__Passage provided__:
--
Guide To Investing In Stock Market (Part II)

In: Investing| Stock Market

19 Feb 2008

I guess you read the first part of my Guide To Investing In Stock Market (Part 1). If you haven’t read that yet then I request you do so. Before investing in stock market I really recommend you to read the life of Warren Buffet (World’s Greatest Investor of all times).

Warren Buffett’s Secrets of Success

If you are an investor and don’t know who Warren Buffett is then Warren Edward Buffett (born August 30, 1930, Omaha, Nebraska) is an American investor, businessperson and philanthropist. He is the third richest person in the world according to Forbes Magazine with an estimated current net worth of around US$56.9 Billion. He known as the world’s greatest investor or “Oracle of Omaha”.

Here are a few quotes by Warren Buffett which I find interesting and makes sense. If you are an investor then it’s a must read.

Words of Wisdom from Warren Buffett

‘Never invest in a business you cannot understand.’

‘Always invest for the long term.’

‘Buy a business, don’t rent stocks.’

As Buffet said in the speech, “He’s not looking at quarterly earnings projections, he’s not looking at next year’s earnings, he’s not thinking about what day of the week it is, he doesn’t care what investment research from any place says, he’s not interested in price momentum, volume or anything. He’s simply asking: What is the business worth?”
--
__Exercise brief__:
According to the guide to investing in the stock market, in which city and state was Warren Buffett born?
--
DFT results

MoTi<sub>2</sub>Si<sub>2</sub>N<sub>6</sub> in No. 194 was studied in r2SCAN, where its density ρ equals 4.91 g/cm^3, its energy above the lowest-energy combination of other phases equals 178 meV atom⁻¹, its cohesive energy equals 6.05 eV per atom and its total density of states (TDOS) at E<sub>F</sub> equals 0.29 per eV per atom.
Within r2SCAN, K<sub>2</sub>CN<sub>2</sub> (dipotassium cyanamide) in No. 12 is found to have a density ρ of 2.20 g/cm^3, an energy above the lowest-energy combination of other phases of -162 meV atom⁻¹ and a cohesive energy of 4.38 eV per atom.
Within r²SCAN+rVV10, PtTe<sub>8</sub> in No. 69 is found to have a density ρ of 7.37 g/cm^3, an energy above the lowest-energy combination of other phases of 45 meV atom⁻¹, a cohesive energy of 2.97 eV per atom and a total density of states (TDOS) at E<sub>F</sub> of 0.25 per eV per atom.
HfGeSe<sub>3</sub> in No. 62 was studied in r²SCAN+rVV10, where its density ρ equals 6.24 g/cm^3, its energy above the lowest-energy combination of other phases equals 14 meV atom⁻¹ and its cohesive energy equals 4.78 eV per atom.
NaWO<sub>2</sub>F<sub>5</sub> in No. 42 was studied in r²SCAN+U+rVV10, where its density ρ equals 3.83 g/cm^3 and its energy above the lowest-energy combination of other phases equals 91 meV atom⁻¹.
Within r2SCAN, K2US4 in I4/mmm is found to have a density ρ of 3.50 g/cm^3, an energy above the lowest-energy combination of other phases of 49 meV atom⁻¹ and a cohesive energy of 4.19 eV per atom.
LiAl2PS2 in Cmc21 was studied in r2SCAN, where its density ρ equals 2.15 g/cm^3, its energy above the lowest-energy combination of other phases equals 14 meV atom⁻¹ and its cohesive energy equals 4.23 eV per atom.
Within r2SCAN, HfB12 in Fm-3m is found to have a density ρ of 5.11 g/cm^3, an energy above the lowest-energy combination of other phases of 52 meV atom⁻¹, a cohesive energy of 6.40 eV per atom and a total density of states (TDOS) at E<sub>F</sub> of 0.10 per eV per atom.
Within r²SCAN+U, Fe<sub>2</sub>YbF<sub>6</sub> in No. 136 is found to have a density ρ of 5.36 g/cm^3, an energy above the lowest-energy combination of other phases of 114 meV atom⁻¹ and a total density of states (TDOS) at E<sub>F</sub> of 0.50 per eV per atom.
Within r2SCAN, Cs<sub>6</sub>Si<sub>43</sub>H<sub>6</sub> in No. 155 is found to have a density ρ of 2.92 g/cm^3, an energy above the lowest-energy combination of other phases of 99 meV atom⁻¹ and a cohesive energy of 3.95 eV per atom.
BaCs<sub>4</sub>P in No. 129 was studied in r2SCAN, where its density ρ equals 2.43 g/cm^3, its energy above the lowest-energy combination of other phases equals 36 meV atom⁻¹, its cohesive energy equals 1.77 eV per atom and its total density of states (TDOS) at E<sub>F</sub> equals 0.43 per eV per atom.
Within r²SCAN+U, NpLaO<sub>4</sub> in No. 166 is found to have a density ρ of 8.75 g/cm^3 and an energy above the lowest-energy combination of other phases of -25 meV atom⁻¹.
--
__Problem solution__:
Omaha, Nebraska